By David Gross
The London Stock Exchange recently announced that telecom providers and vendors can now buy co-lo cabinets within its data centers. This will allow market data providers, and others selling services to traders, access to the facility.
The LSE Group's Exchange Hosting service was launched last year to provide traders running algos extremely low latency access to the exchange's matching engines. The NYSE offers a similar service to traders in its recently opened Mahwah, NJ data center. However, unlike that facility and Equinix's NY4 Secaucus, NJ building, which is a very popular co-lo spot for U.S. traders, the LSE data center is located right in Central London.

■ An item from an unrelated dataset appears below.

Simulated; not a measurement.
{"formula": "Na3SmBr6", "space_group": "R-3", "property": "effective masses", "method": {"name": "r²SCAN+rVV10 without spin–orbit coupling or phonons, as the bare bands' conductivity masses, averaged over each edge's carriers at 300 K", "program": "Our DFT code and BoltzTraP2 26.3.1"}, "notes": ["A carrier's mass is the harmonic mean over directions.", "The distance to the next band is the least at one k-point, among the states within 0.1 eV of the edge.", "Real 4f levels, which are left out, can lie within the gap, and then take the place of a band edge.", "Coordinates of k are in the reciprocal axes of the conventional cell.", "The remaining notes are on the crystal's structure and ground state.", "Sm is calculated as trivalent, with its 4f electrons held in the core, so their moment and levels are left out. Its PAW file is pslibrary's, regenerated with an added f projector that was set by agreement with VASP.", "Sm's empty 4f level may really lie below the conduction band, and narrow the gap.", "The gap in r²SCAN+rVV10 is usually too narrow, unless a real 4f level lies inside it."], "caution": "Some of these results are doubtful; see the notes after them.", "structure": {"cell": {"a": 7.297, "c": 20.157}, "sites": [["Na", "3a", 0, 0, 0], ["Na", "6c", 0, 0, 0.3116], ["Sm", "3b", 0, 0, 0.5], ["Br", "18f", 0.0137, 0.3646, 0.252]], "relaxed_in": "r²SCAN+rVV10", "starting_structure": "a calculated one from the Open Quantum Materials Database"}, "values": {"electron_mass_mₑ": 4.5, "electron_masses_by_direction_mₑ": {"in the ab plane": 4.2, "along c": 5.5}, "electron_density_of_states_mass_mₑ": 8.5, "effective_density_of_conduction_states_at_300_K_per_cm3": 6.3e+20, "conduction_bottom_at": "zone-boundary point k = (0.5, 0, 0.5)", "distance_to_the_next_conduction_band_eV": 0.0, "hole_mass_mₑ": 4.0, "hole_masses_by_direction_mₑ": {"in the ab plane": 3.6, "along c": 5.1}, "hole_density_of_states_mass_mₑ": 9.0, "effective_density_of_valence_states_at_300_K_per_cm3": 6.7e+20, "valence_top_at": "near k = (0.03, 0.1, 0.33)", "distance_to_the_next_valence_band_eV": 0.0}, "ground_state": {"method": "r²SCAN+rVV10", "program": "our DFT code", "energy_above_hull_meV_per_atom": 38, "magnetic_order_without_4f_moments": "none"}, "notes_on_the_results": {"notes": ["The remaining notes are on the crystal's structure and ground state.", "Another structure of this formula, one built by analogy with a form of Na₃GdBr₆, in space group R3, lies 13 meV per atom below the crystal."], "on_the_method": {"known_error": "We have no test on bands as narrow as its electrons' and holes', whose masses depend strongly on the functional, and whose real carriers often hop as small polarons."}}, "run_times": {"this_property": ["Our DFT code, r²SCAN+rVV10 single point with band energies, 2 runs (10 atoms, 50 k-points): 8 s (bands at 1 k-point) and 12 s (bands at 36 k-points) on 4 vCPUs (AMD EPYC).", "Our DFT code, r²SCAN+rVV10 single point with band energies, 4 runs (10 atoms, 50 k-points): from 13 s (bands at 320 k-points) to 17 s (bands at 274 k-points) on 16 vCPUs (AMD EPYC), summing to 59 s.", "BoltzTraP2, band interpolation and Boltzmann transport (10 atoms, 10 bands, 539 irreducible k-points): 7 s on 4 vCPUs (AMD EPYC).", "Together these used 18 vCPU-minutes."]}}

Slough, which sits just on the other side of the M25 from Heathrow Airport, is the U.K.'s suburban data center equivalent to Northern New Jersey for financial traders. Equinix (EQIX) has been working with Intel and trading firm Quanthouse to bring British traders into its LD4 facility in Slough. To some extent, this Equinix Financial Exchange out by Heathrow competes with the LSE center, which could have pressured the stock exchange to open its data center to a greater base of participants.
In addition to the LSE, Interxion offers a Central London data center for algorithmic and low-latency traders. Unlike Manhattan buildings such as 60 Hudson and 111 8th Avenue, these are not big carrier hotels, but traditional co-location facilities. So the battle between Central London and Slough will be interesting to watch, especially with Equinix making such a large bet on its suburban facility.